Estate of Powell

Per Curiam:: .

The first three assignments allege errors in the opinion of the learned judge of the Orphans’ Court. The opinion of the Orphans’ Court, even if erroneous, is of little consequence if the decree is right. We do not reverse a correct decree because of a wrong reason. Hence it is always safer to assign error to the decree of that court, rather than to its opinion. The last three assignments however, are specific, and raise all the questions of importance in the case. A careful examination of them fails to satisfy us that the Orphans’ Court committed error, either in its decree or the reasons given therefor.

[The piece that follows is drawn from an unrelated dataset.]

0.5055, 0.9992], ["Si", 0.6685, 0.8339, 0.9995], ["Si", 0.5041, 0.0061, 1.0], ["Si", 0.6675, 0.3325, 0.998], ["Si", 0.831, 0.6693, 0.0008], ["Si", 0.8324, 0.1673, 0.9989], ["C", 0.1677, 0.6715, 0.0133], ["C", 0.3341, 0.0033, 0.0128], ["C", 0.1681, 0.1701, 0.0149], ["C", 0.3349, 0.5049, 0.0119], ["C", 0.5024, 0.8374, 0.0128], ["C", 0.5017, 0.3363, 0.0121], ["C", 0.6664, 0.6689, 0.0148], ["C", 0.8345, 0.0016, 0.0127], ["C", 0.668, 0.1693, 0.0136], ["C", 0.8318, 0.5014, 0.0131], ["C", 0.9998, 0.8365, 0.013], ["C", 0.9998, 0.3343, 0.0134], ["Si", 0.1673, 0.6678, 0.0538], ["Si", 0.3335, 0.0007, 0.0536], ["Si", 0.1669, 0.1672, 0.0544], ["Si", 0.3339, 0.5012, 0.0532], ["Si", 0.5006, 0.834, 0.0535], ["Si", 0.5005, 0.3339, 0.0532], ["Si", 0.6663, 0.6669, 0.0543], ["Si", 0.8334, 0.0002, 0.0535], ["Si", 0.6669, 0.1671, 0.0537], ["Si", 0.8323, 0.4997, 0.0537], ["Si", 0.0001, 0.834, 0.0538], ["Si", 0.9997, 0.3329, 0.0538], ["C", 0.1667, 0.5, 0.0673], ["C", 0.3333, 0.8333, 0.0673], ["C", 0.1667, 1.0, 0.0673], ["C", 0.3333, 0.3333, 0.0673], ["C", 0.5, 0.6667, 0.0673], ["C", 0.5, 0.1667, 0.0673], ["C", 0.6667, 0.5, 0.0673], ["C", 0.8333, 0.8333, 0.0673], ["C", 0.6667, 1.0, 0.0673], ["C", 0.8333, 0.3333, 0.0673], ["C", 0.0, 0.6667, 0.0673], ["C", 0.0, 0.1667, 0.0673], ["Si", 0.1667, 0.5, 0.1079], ["Si", 0.3333, 0.8333, 0.1079], ["Si", 0.1667, 1.0, 0.1079], ["Si", 0.3333, 0.3333, 0.1079], ["Si", 0.5, 0.6667, 0.1079], ["Si", 0.5, 0.1667, 0.1079], ["Si", 0.6667, 0.5, 0.1079], ["Si", 0.8333, 0.8333, 0.1079], ["Si", 0.6667, 1.0, 0.1079], ["Si", 0.8333, 0.3333, 0.1079], ["Si", 0.0, 0.6667, 0.1079], ["Si", 0.0, 0.1667, 0.1079], ["C", 0.1667, 0.6667, 0.1214], ["C", 0.3333, 0.0, 0.1214], ["C", 0.1667, 0.1667, 0.1214], ["C", 0.3333, 0.5, 0.1214], ["C", 0.5, 0.8333, 0.1214], ["C", 0.5, 0.3333, 0.1214], ["C", 0.6667, 0.6667, 0.1214], ["C", 0.8333, 0.0, 0.1214], ["C", 0.6667, 0.1667, 0.1214], ["C", 0.8333, 0.5, 0.1214], ["C", 0.0, 0.8333, 0.1214], ["C", 0.0, 0.3333, 0.1214], ["Si", 0.1667, 0.6667, 0.1618], ["Si", 0.3333, 0.0, 0.1618], ["Si", 0.1667, 0.1667, 0.1618], ["Si", 0.3333, 0.5, 0.1618], ["Si", 0.5, 0.8333, 0.1618], ["Si", 0.5, 0.3333, 0.1618], ["Si", 0.6667, 0.6667, 0.1618], ["Si", 0.8333, 0.0, 0.1618], ["Si", 0.6667, 0.1667, 0.1618], ["Si", 0.8333, 0.5, 0.1618], ["Si", 0.0, 0.8333, 0.1618], ["Si", 0.0, 0.3333, 0.1618], ["C", 1.0, 0.5, 0.1752], ["C", 0.1667, 0.8333, 0.1752], ["C", 0.0, 0.0, 0.1752], ["C", 0.1667, 0.3333, 0.1752], ["C", 0.3333, 0.6667, 0.1752], ["C", 0.3333, 0.1667, 0.1752], ["C", 0.5, 0.5, 0.1752], ["C", 0.6667, 0.8333, 0.1752], ["C", 0.5, 1.0, 0.1752], ["C", 0.6667, 0.3333, 0.1752], ["C", 0.8333, 0.6667, 0.1752], ["C", 0.8333, 0.1667, 0.1752], ["Si", 1.0, 0.5, 0.2157], ["Si", 0.1667, 0.8333, 0.2157], ["Si", 0.0, 0.0, 0.2157], ["Si", 0.1667, 0.3333, 0.2157], ["Si", 0.3333, 0.6667, 0.2157], ["Si", 0.3333, 0.1667, 0.2157], ["Si", 0.5, 0.5, 0.2157], ["Si", 0.6667, 0.8333, 0.2157], ["Si", 0.5, 1.0, 0.2157], ["Si", 0.6667, 0.3333, 0.2157], ["Si", 0.8333, 0.6667, 0.2157], ["Si", 0.8333, 0.1667, 0.2157], ["C", 0.1667, 0.6667, 0.2292], ["C", 0.3333, 0.0, 0.2292], ["C", 0.1667, 0.1667, 0.2292], ["C", 0.3333, 0.5, 0.2292], ["C", 0.5, 0.8333, 0.2292], ["C", 0.5, 0.3333, 0.2292], ["C", 0.6667, 0.6667, 0.2292], ["C", 0.8333, 0.0, 0.2292], ["C", 0.6667, 0.1667, 0.2292], ["C", 0.8333, 0.5, 0.2292], ["C", 0.0, 0.8333, 0.2292], ["C", 0.0, 0.3333, 0.2292], ["H", 0.1667, 0.6667, 0.2522], ["H", 0.3333, 0.0, 0.2522], ["H",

The testator by his will gives three thousand dollars to his daughter, the appellant. He then gives one thousand dollars to each of his sisters, Anna Evans and Hannah Davis. To provide for die payment of the foregoing five thousand dollars, and the funeral expenses, he authorizes his executor to sell so much of his bank or other stocks as may be necessary. Anna Evans died before the testator and the legacy to her lapsed. The appellant claims this legacy as heir at law, upon the ground that there is no residuary clause in the will. In this she is clearly mistaken. This 11,000 falls into the residue. This disposes of the fourth assignment. The fifth and sixth are based upon an entire misapprehension of the language of the will. There was no sum of five thousand dollars given to the appellant and to the testator’s sisters, in addition to the bequests to them above specified. The appellant has confounded the direction to sell stocks to pay these legacies, with the gift of an additional five thousand dollars.

Decree affirmed and the appeal dismissed at the costs of the appellant.